Excerpted passage ▸
################

Mumbai, Jan. 17: Malegaon’s Muslims will press the Maharashtra chief minister tomorrow to drop the case against the nine minority community men accused in the 2006 blast in the town and, instead, punish the officers who arrested and “framed” them.

The nine, too, filed a fresh bail application today in a Mumbai court citing Swami Aseemanand’s alleged confession about Right-wing Hindu activists’ role in the explosions, which killed 31 people.

Mufti Ismail, the Independent MLA from Malegaon and imam of the powerloom town’s Jama Masjid, will arrive in Mumbai tomorrow to meet chief minister Prithviraj Chavan and deputy chief minister Ajit Pawar.

He will ask the government to release the nine, drop the Maharashtra Control of Organised Crime Act (Mcoca) case against them, and pay compensation to them for the four and a half years they had spent in prison. Six of the nine accused are from Malegaon.

“We also want the government to act against the police officers, including then anti-terrorism squad (ATS) chief K.P. Raghuvanshi and additional superintendent Rajvardhan, and the Muslim witnesses from Malegaon who framed the nine,” Ismail told The Telegraph.

Ismail had defeated Shaikh Rasheed of the Congress and five-time MLA Nihal Ahmed of the Janata Dal (Secular) in the last Assembly polls. He will lead a team to Chavan’s residence tomorrow afternoon and hand him a memorandum.

################

Required actions ▸
a. Answer these from the passage on the Malegaon blast case, marking your answers the same way.
(i) How many people were killed in the explosions?
(ii) How many of the nine accused come from Malegaon?
(iii) To which party did Shaikh Rasheed belong?
b. For each statement, please say yes or no as to whether it agrees with the passage on the Malegaon blast case, and quote the words that decide it.
(i) The new bail application was filed in a court in Mumbai.
(ii) Mufti Ismail is a Congress MLA.
(iii) The team is due at Chavan's residence in the morning.
c. In one or two sentences, explain what the compensation that Mufti Ismail will seek for the nine is meant to make up for, according to the passage on the Malegaon blast case.

################

ML-r²SCAN predicts that the La-Ni-Zn-Sn compound LaNi4ZnSn2 (Pma2) has a reflectance (650 nm) of 56 %.
ML-r²SCAN+rVV10 predicts that rubidium cerium tin sulfide (Rb3Ce2SnS6) (C2/m) has a reflectance (650 nm) of 18 %.
ML-r²SCAN gives Ga3SnPd6Rh2 (P4mm) a reflectance (650 nm) of 59 %.
ML-r²SCAN predicts that Y5AuAl4 (P4/mmm) has a reflectance (650 nm) of 60 %.
ML-r²SCAN gives ScNiPtRh4 (C2/m) a reflectance (650 nm) of 71 %.
ML-r²SCAN predicts that the La-Ti-Sn compound La2TiSn2 (C2/m) has a reflectance (650 nm) of 48 %.
ML-r²SCAN predicts that MgCu7 (Fm-3m) has a reflectance (650 nm) of 82 %.
ML-r²SCAN predicts that Ag3CuGaRh2Sn2 (Amm2) has a reflectance (650 nm) of 57 %.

################

Problem solutions ▸
a.
(i) 31
(ii) Six
(iii) The Congress

b.
(i) Yes: "filed a fresh bail application today in a Mumbai court"
(ii) No: "the Independent MLA from Malegaon"
(iii) No: "He will lead a team to Chavan’s residence tomorrow afternoon"

c. The compensation is meant to make up for the four and a half years that the nine had spent in prison.